14 Sep 2015

Max Kuhn and Kjell Johnson's Applied Predictive Modelling

There are very few (non-fiction) books I read cover to cover and religiously work through examples and exercises- but this is one I found to well be worth my time. I tracked this book down after completing the Johns Hopkins Practical Machine Learning Course on Coursera- seeing as one of the authors is the creator of the caret package I had been introduced to in the course, it seemed well worth investigating.

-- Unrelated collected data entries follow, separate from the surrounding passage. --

Relaxed structures from a DFT study of Gd on Zr's site in HfZrO4 (P-1)

They can include metastable forms and reference structures, such as a clean host or a free molecule. Learned potentials proposed many of the starting structures, and made any amorphous part.

A periodic cell (GdHf12O48Zr11, charge -1), relaxed in r2SCAN:
72
Lattice="-6.0065 5.1987 -5.2178 -6.0416 -5.2094 -5.2139 -3.3502 0.0228 10.493" pbc="T T T"
O -8.396 -0.911 -7.049
Gd -10.265 0.178 -6.704
Hf -7.337 -2.408 -6.305
Hf -7.343 2.823 -6.284
O -9.041 1.845 -5.971
O -10.986 -1.368 -5.221
O -6.262 -3.947 -5.121
O -6.255 1.267 -5.094
O -11.438 1.322 -5.008
O -8.116 -1.748 -4.4
O -8.076 3.48 -4.366
Hf -9.844 -2.817 -4.103
Hf -9.804 2.396 -4.112
Zr -12.053 -0.226 -3.663
Zr -6.913 -0.238 -3.684
O -8.648 0.865 -3.406
O -10.455 -1.356 -2.669
O -5.306 -1.348 -2.71
O -5.388 3.769 -2.741
O -5.912 -3.79 -2.544
O -5.828 1.323 -2.468
O -10.947 1.355 -2.439
O -7.634 -0.879 -1.768
O -2.482 -0.842 -1.781
O -12.767 -0.863 -1.736
O -7.612 4.353 -1.736
Zr -14.502 0.231 -1.47
Zr -9.372 0.221 -1.483
Zr -4.234 0.221 -1.499
Hf -6.457 -2.392 -1.067
Hf -6.468 2.802 -1.054
O -8.199 -3.444 -0.783
O -8.18 1.739 -0.771
O -3.049 1.756 -0.797
O -10.033 -1.273 -0.071
O -4.893 -1.27 -0.09
O -10.489 1.292 0.15
O -5.37 1.259 0.138
O -7.222 -1.725 0.832
O -7.244 3.476 0.848
O -12.355 -1.749 0.856
Hf -8.932 -2.807 1.124
Hf -8.937 2.399 1.133
Zr -6.027 -0.22 1.547
Zr -0.883 -0.207 1.535
Zr -11.153 -0.219 1.56
O -12.855 0.902 1.737
O -7.783 -4.329 1.824
O -7.755 0.888 1.826
O -2.642 0.861 1.806
O -9.486 -1.353 2.527
O -4.441 -1.347 2.529
O -9.556 3.869 2.536
O -10.084 -3.832 2.764
O -10.054 1.38 2.778
O -4.939 1.371 2.755
O -6.734 -0.848 3.474
Zr -8.484 0.229 3.743
Zr -3.342 0.234 3.732
Hf -5.577 -2.375 4.172
Hf -5.564 2.823 4.176
O -7.32 -3.414 4.42
O -7.288 1.755 4.448
O -4.008 -1.263 5.141
O -9.137 -1.264 5.168
O -9.104 3.946 5.157
O -4.474 1.293 5.368
O -6.327 -1.716 6.069
Hf -8.049 -2.806 6.357
Hf -8.044 2.393 6.358
Zr -5.135 -0.203 6.781
O -6.867 0.894 7.064

A periodic cell (GdHf12O48Zr11, charge +1), relaxed in r2SCAN:
72
Lattice="-6.0065 5.1987 -5.2178 -6.0416 -5.2094 -5.2139 -3.3502 0.0228 10.493" pbc="T T T"
O -8.371 -0.87 -7.016
O -9.134 1.912 -7.023
Gd -10.339 0.033 -6.679
Hf -7.37 -2.43 -6.278
O -11.027 -1.418 -5.191
O -6.287 -3.945 -5.107
O -6.283 1.277 -5.128
O -11.297 1.315 -5.025
O -8.184 3.315 -4.564
O -8.126 -1.773 -4.373
Hf -9.859 -2.834 -4.087
Hf -4.785 -2.751 -4.096
Hf -9.922 2.446 -3.96
Zr -6.962 -0.211 -3.689
Zr -12.06 -0.25 -3.64
O -8.72 0.854 -3.484
O -5.416 3.778 -2.762
O -10.475 -1.359 -2.653
O -5.346 -1.32 -2.686
O -5.897 -3.844 -2.576
O -5.849 1.319 -2.483
O -10.973 1.356 -2.382
O -12.812 -0.936 -1.78
O -7.663 -0.9 -1.787
O -2.427 -0.751 -1.753
O -7.68 4.251 -1.846
Zr -9.387 0.192 -1.477
Zr -4.232 0.225 -1.485
Zr -14.49 0.243 -1.436
Hf -6.444 -2.396 -1.083
Hf -6.503 2.763 -1.06
O -8.13 -3.531 -0.754
O -8.19 1.701 -0.769
O -3.085 1.789 -0.791
O -10.016 -1.296 -0.061
O -4.856 -1.313 -0.08
O -5.387 1.228 0.137
O -10.477 1.262 0.195
O -7.206 -1.715 0.787
O -7.3 3.546 0.788
O -12.413 -1.602 0.866
Hf -8.89 -2.823 1.124
Hf -8.919 2.392 1.126
Zr -0.969 -0.268 1.476
Zr -11.025 -0.266 1.599
Zr -6.046 -0.22 1.55
O -2.685 0.796 1.779
O -7.701 -4.248 1.926
O -7.703 0.921 1.864
O -12.581 1.267 2.122
O -9.475 -1.344 2.517
O -9.552 3.87 2.533
O -4.474 -1.345 2.584
O -10.04 -3.817 2.78
O -9.97 1.364 2.773
O -4.93 1.358 2.79
O -6.793 -0.954 3.447
Zr -8.448 0.222 3.773
Zr -3.344 0.222 3.754
Hf -10.619 2.874 4.083
Hf -5.564 2.827 4.2
Hf -5.607 -2.387 4.263
O -7.25 1.716 4.513
O -7.225 -3.6 4.695
O -9.142 3.943 5.142
O -9.146 -1.281 5.192
O -4.04 -1.275 5.159
O -4.447 1.309 5.392
O -6.403 -1.615 6.073
Hf -8.057 2.389 6.358
Zr -5.149 -0.162 6.79
O -6.853 0.96 7.108

A periodic cell (GdHf24O96Zr23, charge -1), relaxed in r2SCAN:
144
Lattice="4.2063 -10.4216 -5.2528 -4.2767 -10.3946 5.2606 -6.9153 -0.0147 -10.4522" pbc="T T T"
Zr -3.603 -10.65 -14.181
O -2.589 -9.018 -13.04
O -4.305 -6.104 -12.26
O -4.327 -11.293 -12.241
Gd -0.929 -10.248 -11.978
Hf -3.13 -7.621 -11.555
Hf -3.178 -12.835 -11.541
O -4.895 -13.894 -11.258
O -4.869 -8.676 -11.267
O -6.742 -16.906 -10.559
O -6.728 -11.702 -10.558
O -6.705 -6.498 -10.561
O -6.686 -1.297 -10.579
O -1.655 -11.797 -10.496
O -2.101 -9.1 -10.283
O -3.93 -17.358 -9.658
O -3.907 -6.944 -9.653
O -3.959 -12.15 -9.643
Hf -5.651 -18.452 -9.368
Hf -5.643 -13.239 -9.352
Hf -5.611 -8.034 -9.363
Hf -0.466 -8.028 -9.388
Hf -5.602 -2.845 -9.369
Zr -7.857 -15.855 -8.915
Zr -2.733 -15.858 -8.939
Zr -7.846 -10.641 -8.919
Zr -2.718 -10.65 -8.935
Zr -7.828 -5.441 -8.918
Zr -2.695 -5.443 -8.946
O -4.463 -14.747 -8.656
O 0.686 -9.558 -8.683
O -4.455 -9.548 -8.652
O -4.428 -4.347 -8.657
O -1.106 -6.57 -7.965
O -6.308 -1.446 -7.982
O -6.256 -16.962 -7.941
O -6.27 -11.776 -7.939
O -1.118 -11.776 -7.943
O -6.246 -6.583 -7.945
O -6.772 -14.264 -7.705
O -1.627 -14.262 -7.733
O -6.759 -9.065 -7.712
O -1.606 -9.068 -7.71
O -6.739 -3.896 -7.7
O -3.426 -16.463 -7.005
O -8.571 -11.287 -6.996
O -3.434 -11.291 -7.014
O 1.706 -11.297 -7.045
O -8.549 -6.081 -7.002
O -3.413 -6.094 -7.022
Zr -0.029 -10.199 -6.754
Zr -5.177 -15.396 -6.733
Zr -5.167 -10.19 -6.734
Zr -5.146 -4.995 -6.731
Hf -2.28 -18.001 -6.299
Hf -7.403 -12.803 -6.29
Hf -2.256 -12.802 -6.313
Hf -7.384 -7.6 -6.297
Hf -2.241 -7.605 -6.317
O 1.164 -8.675 -6.053
O -9.124 -8.642 -6.051
O -3.977 -18.972 -5.984
O -9.123 -13.882 -6.017
O -3.98 -13.871 -6.03
O -3.957 -8.679 -6.028
O -3.951 -3.473 -6.027
O -5.849 -16.88 -5.317
O -0.693 -16.892 -5.338
O -5.83 -11.692 -5.329
O -0.684 -11.693 -5.34
O -5.803 -6.499 -5.328
O -0.671 -6.499 -5.347
O -6.305 -14.333 -5.093
O -1.168 -14.336 -5.116
O -6.276 -9.129 -5.11
O -1.15 -9.138 -5.108
O -6.279 -3.961 -5.095
O -1.122 -3.95 -5.111
O -3.006 -17.337 -4.372
O -8.156 -12.165 -4.398
O -2.998 -12.156 -4.416
O 2.113 -12.159 -4.44
O -2.992 -6.953 -4.414
O 2.14 -6.965 -4.431
O -2.989 -1.747 -4.423
Hf -4.723 -13.227 -4.127
Hf 0.402 -13.228 -4.146
Hf -4.718 -8.024 -4.128
Hf 0.417 -8.031 -4.145
Hf -4.714 -2.819 -4.126
Zr -1.824 -15.83 -3.698
Zr -6.949 -10.639 -3.695
Zr -1.813 -10.636 -3.702
Zr -1.802 -5.437 -3.705
O 1.559 -9.562 -3.452
O -8.653 -9.519 -3.516
O -3.557 -14.734 -3.412
O 1.561 -14.748 -3.442
O -3.539 -9.534 -3.424
O -3.527 -4.34 -3.424
O -0.247 -16.976 -2.723
O -5.284 -11.775 -2.728
O -0.232 -11.773 -2.725
O -5.341 -6.553 -2.717
O -0.216 -6.569 -2.731
O -0.765 -19.463 -2.507
O -5.869 -14.262 -2.475
O -0.735 -14.257 -2.49
O -0.725 -9.053 -2.49
O -5.845 -9.042 -2.484
O -0.702 -3.853 -2.495
O -2.544 -16.475 -1.765
O -7.539 -11.312 -1.811
O -2.527 -11.274 -1.775
O -2.518 -6.079 -1.781
Zr -4.282 -15.395 -1.497
Zr 0.84 -15.399 -1.515
Zr -4.277 -10.19 -1.509
Zr 0.862 -10.19 -1.515
Zr -4.252 -4.981 -1.506
Zr 0.88 -4.993 -1.524
Hf -1.388 -18.006 -1.08
Hf -6.483 -12.808 -1.064
Hf -1.374 -12.798 -1.076
Hf -1.357 -7.597 -1.077
Hf -1.338 -2.388 -1.085
O -3.096 -13.865 -0.791
O -3.078 -8.664 -0.796
O -3.058 -3.462 -0.797
O -4.928 -11.691 -0.087
O -0.307 -19.546 0.093
O -0.295 -14.339 0.125
O -5.394 -9.128 0.136
O -0.269 -9.13 0.123
O -0.252 -3.929 0.119
O -2.121 -12.154 0.831
O -2.104 -6.951 0.827
Hf -3.841 -13.223 1.115
Hf -3.83 -8.017 1.106
Zr -6.068 -10.627 1.541
O -2.677 -14.741 1.815
O -2.669 -9.541 1.8
O -4.481 -11.759 2.52
Zr -3.387 -10.174 3.73

A periodic cell (GdHf24O96Zr23, charge +1), relaxed in r2SCAN:
144
Lattice="4.2063 -10.4216 -5.2528 -4.2767 -10.3946 5.2606 -6.9153 -0.0147 -10.4522" pbc="T T T"
Zr -3.632 -10.651 -14.194
O -2.525 -9.033 -13.064
O -4.321 -11.305 -12.256
O -4.313 -6.116 -12.256
Gd -0.982 -10.388 -11.952
Hf -3.115 -7.615 -11.564
Hf -3.217 -12.866 -11.535
O -4.906 -13.933 -11.246
O -4.815 -8.708 -11.245
O -6.741 -16.927 -10.563
O -6.728 -11.707 -10.556
O -6.693 -6.5 -10.553
O -6.698 -1.291 -10.579
O -1.694 -11.833 -10.465
O -1.948 -9.096 -10.305
O -3.979 -17.277 -9.681
O -3.875 -6.947 -9.657
O -3.99 -12.14 -9.648
Hf -5.709 -18.36 -9.359
Hf -5.597 -8.029 -9.354
Hf -5.612 -2.836 -9.37
Hf -5.665 -13.239 -9.344
Hf -0.568 -7.966 -9.245
Zr -7.888 -15.83 -8.91
Zr -2.747 -15.829 -8.944
Zr -2.731 -10.673 -8.918
Zr -7.846 -10.64 -8.917
Zr -7.826 -5.458 -8.917
Zr -2.722 -5.412 -8.938
O 0.633 -9.56 -8.783
O -4.467 -14.723 -8.639
O -4.424 -9.526 -8.634
O -4.421 -4.312 -8.643
O -6.302 -1.435 -7.982
O -6.283 -16.92 -7.934
O -6.272 -11.76 -7.929
O -1.12 -11.768 -7.941
O -6.24 -6.575 -7.938
O -1.137 -6.558 -7.922
O -1.609 -14.253 -7.739
O -6.78 -14.243 -7.699
O -6.746 -9.063 -7.698
O -1.622 -9.054 -7.684
O -6.75 -3.898 -7.699
O -4.058 -18.901 -7.083
O 1.695 -11.281 -7.064
O -3.37 -16.385 -6.989
O -8.593 -11.322 -7.026
O -3.432 -11.303 -7.018
O -8.599 -6.172 -7.035
O -3.424 -6.085 -7.014
Zr -0.038 -10.215 -6.759
Zr -5.165 -15.382 -6.73
Zr -5.165 -10.192 -6.737
Zr -5.159 -5.002 -6.722
Hf -7.404 -12.787 -6.286
Hf -2.247 -12.811 -6.311
Hf -7.384 -7.612 -6.265
Hf -2.256 -7.594 -6.278
O 1.155 -8.688 -6.069
O -9.1 -13.882 -5.975
O -3.982 -13.858 -6.031
O -3.953 -8.685 -6.019
O -3.965 -3.459 -6.028
O -9.025 -8.807 -5.825
O -0.709 -16.904 -5.365
O -5.812 -16.903 -5.311
O -5.806 -11.717 -5.317
O -0.677 -11.699 -5.344
O -5.816 -6.522 -5.321
O -0.666 -6.486 -5.336
O -1.174 -14.362 -5.12
O -6.309 -14.334 -5.086
O -6.259 -9.161 -5.088
O -1.142 -9.14 -5.102
O -6.282 -3.97 -5.099
O -1.12 -3.937 -5.1
O -3.102 -17.491 -4.579
O 2.099 -12.156 -4.452
O 2.124 -6.937 -4.465
O -2.974 -12.185 -4.404
O -8.197 -12.026 -4.383
O -2.982 -6.952 -4.401
O -2.991 -1.753 -4.417
Hf -4.694 -13.256 -4.137
Hf 0.392 -13.249 -4.143
Hf -4.684 -8.043 -4.137
Hf 0.413 -8.026 -4.145
Hf -4.71 -2.83 -4.116
Zr -1.869 -15.893 -3.753
Zr -6.805 -10.691 -3.666
Zr -1.788 -10.647 -3.702
Zr -1.783 -5.429 -3.692
O -3.583 -14.811 -3.454
O 1.572 -14.744 -3.428
O -3.504 -9.554 -3.431
O 1.572 -9.539 -3.441
O -3.52 -4.348 -3.427
O -8.369 -9.169 -3.153
O -0.281 -16.989 -2.75
O -5.265 -11.788 -2.736
O -0.211 -11.797 -2.72
O -5.332 -6.563 -2.727
O -0.204 -6.568 -2.72
O -0.768 -19.474 -2.517
O -5.854 -14.263 -2.463
O -0.768 -14.3 -2.514
O -5.751 -9.06 -2.501
O -0.711 -9.061 -2.482
O -0.702 -3.85 -2.486
O -2.603 -16.553 -1.859
O -7.501 -11.272 -1.781
O -2.508 -11.294 -1.782
O -2.515 -6.087 -1.782
Zr -4.277 -15.386 -1.481
Zr 0.823 -15.415 -1.539
Zr -4.225 -10.205 -1.495
Zr 0.871 -10.191 -1.504
Zr -4.231 -4.966 -1.511
Zr 0.88 -4.984 -1.506
Hf -6.394 -7.554 -1.179
Hf -1.411 -18.025 -1.096
Hf -1.36 -12.813 -1.084
Hf -1.342 -7.595 -1.075
Hf -1.345 -2.378 -1.092
Hf -6.487 -12.824 -1.038
O -3.085 -13.885 -0.794
O -3.057 -8.686 -0.779
O -3.06 -3.458 -0.799
O -4.928 -11.687 -0.084
O -0.312 -19.528 0.09
O -0.306 -14.349 0.117
O -5.419 -9.117 0.099
O -0.243 -9.124 0.131
O -0.249 -3.924 0.122
O -2.131 -12.134 0.81
O -2.12 -6.935 0.801
Hf -3.841 -13.203 1.122
Hf -3.826 -8.023 1.098
Zr -6.079 -10.613 1.526
O -2.679 -14.716 1.84
O -2.635 -9.483 1.861
O -4.486 -11.749 2.521
Zr -3.385 -10.183 3.742

A periodic cell (GdHf12O48Zr11, charge +1), relaxed in HSE06:
72
Lattice="-6.0065 5.1987 -5.2178 -6.0416 -5.2094 -5.2139 -3.3502 0.0228 10.493" pbc="T T T"
O -9.133 1.911 -7.055
O -8.37 -0.875 -7.038
Gd -10.34 0.027 -6.678
Hf -7.371 -2.431 -6.283
O -11.041 -1.421 -5.176
O -6.288 -3.953 -5.11
O -6.281 1.266 -5.123
O -11.296 1.312 -5.009
O -8.175 3.33 -4.56
O -8.123 -1.758 -4.383
Hf -9.855 -2.835 -4.081
Hf -4.785 -2.751 -4.101
Hf -9.914 2.453 -3.955
Zr -6.963 -0.21 -3.685
Zr -12.065 -0.253 -3.627
O -8.704 0.86 -3.471
O -5.439 3.776 -2.764
O -5.356 -1.309 -2.688
O -5.898 -3.847 -2.585
O -10.486 -1.349 -2.648
O -5.839 1.308 -2.481
O -10.958 1.349 -2.378
O -7.698 4.244 -1.86
O -12.827 -0.941 -1.791
O -7.678 -0.903 -1.802
O -2.439 -0.749 -1.763
Zr -9.385 0.188 -1.481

The caret package itself provides a much-needed universal interface to the many predictive statistical models available in various R packages (too many to count!), allowing models to be trained across various tuning parameters using a simple interface. Resampling and model evaluation is made straightforward as well.

Overview

The book is split into several key sections. It starts with exploratory data analysis, data preprocessing and resampling before diving into a mammoth section on regression models.

The authors start by discussin various metrics for model evaluation, before diving into linear models, non-linear models, and finally tree and rule based models. Despite the fact the emphasis of the book is on Applied predictive modelling, the authors give fairly comprehensive and accessible descriptions of how the models work, without diverging into a hardcore statistical background.

I found particularly useful the worked examples- building machine learning algorithms requires a knowledge of the theory, experience, and some degree of art and intuition. Being able to use Max and Kjell's experience and well presented worked examples as a stepping stone is something I found invaluable.

The book also includes some fascinating case studies. The one I enjoyed the most was the designed experiment to predict which mixes of concrete would yield the strongest mix. The technique used was part model building, part optimisation problem- in fact I found the example so interesting I may write a seperate blog post about it.

After the section on regression models, the book moves on to (no suprises here) classification models. The presentation is consistent with the section on regression models- firstly a discussion of metrics used to evaluate models, before moving on to discuss linear, nonlinear and tree/rule based techniques. A running example from an old Kaggle competition is used as a case study, and what I found quite usedful with this is that they include their script for data preprocessing (warning- there is a tiny error in this script when processing dates- possibly due to me running a newer version of lubridate). This script really hits home that data preprocessing can be a more time consuming part of the model building cycle than the actual model fitting! Further, it demonstrates the point that experience and intuition is needed in some places- in this case, to decide how to set up the resampling and create the train/test spilt.

After working through regression and classification modelling, the authors come to discuss a few miscellenious (but vitally important) bits and peices; variable importance, how to tackle class, a breif introduction to unsupervised feature selection, and a discussion of factors which may effect model peformance. These sections are the icing on the cake for his book, as it gives some insight to those nagging questions which pop up when modelling, when you get stuck wondering what is the most sensible way to tackle unusual problems.

Overall, this book is fantastic. It took me a while to work through (an hour or so on the train every day for several months), but well worth the effort, as it gives a huge amount of useful insight delivered in a very accessible way.

Other thoughts

The only critisms I have for this book are that there more topics I would have loved to be included! Namely, time series models, feature engineering and model ensembles are areas that I think Max and Kjell could really deliver some useful insights. So I will cross my fingers and hope for a second edition!

This book has definitely fuelled my interest in machine learning. It gave me the confidence to enter my first Kaggle competition, and has spurred me to increase my knowledge of the subject- Andrew Ng's famous Machine Learning course on Coursera is definitely high on my to-do list for the new year.

TL;DR- if you are interested in using R for predictive modelling, you will not regret tracking down this book.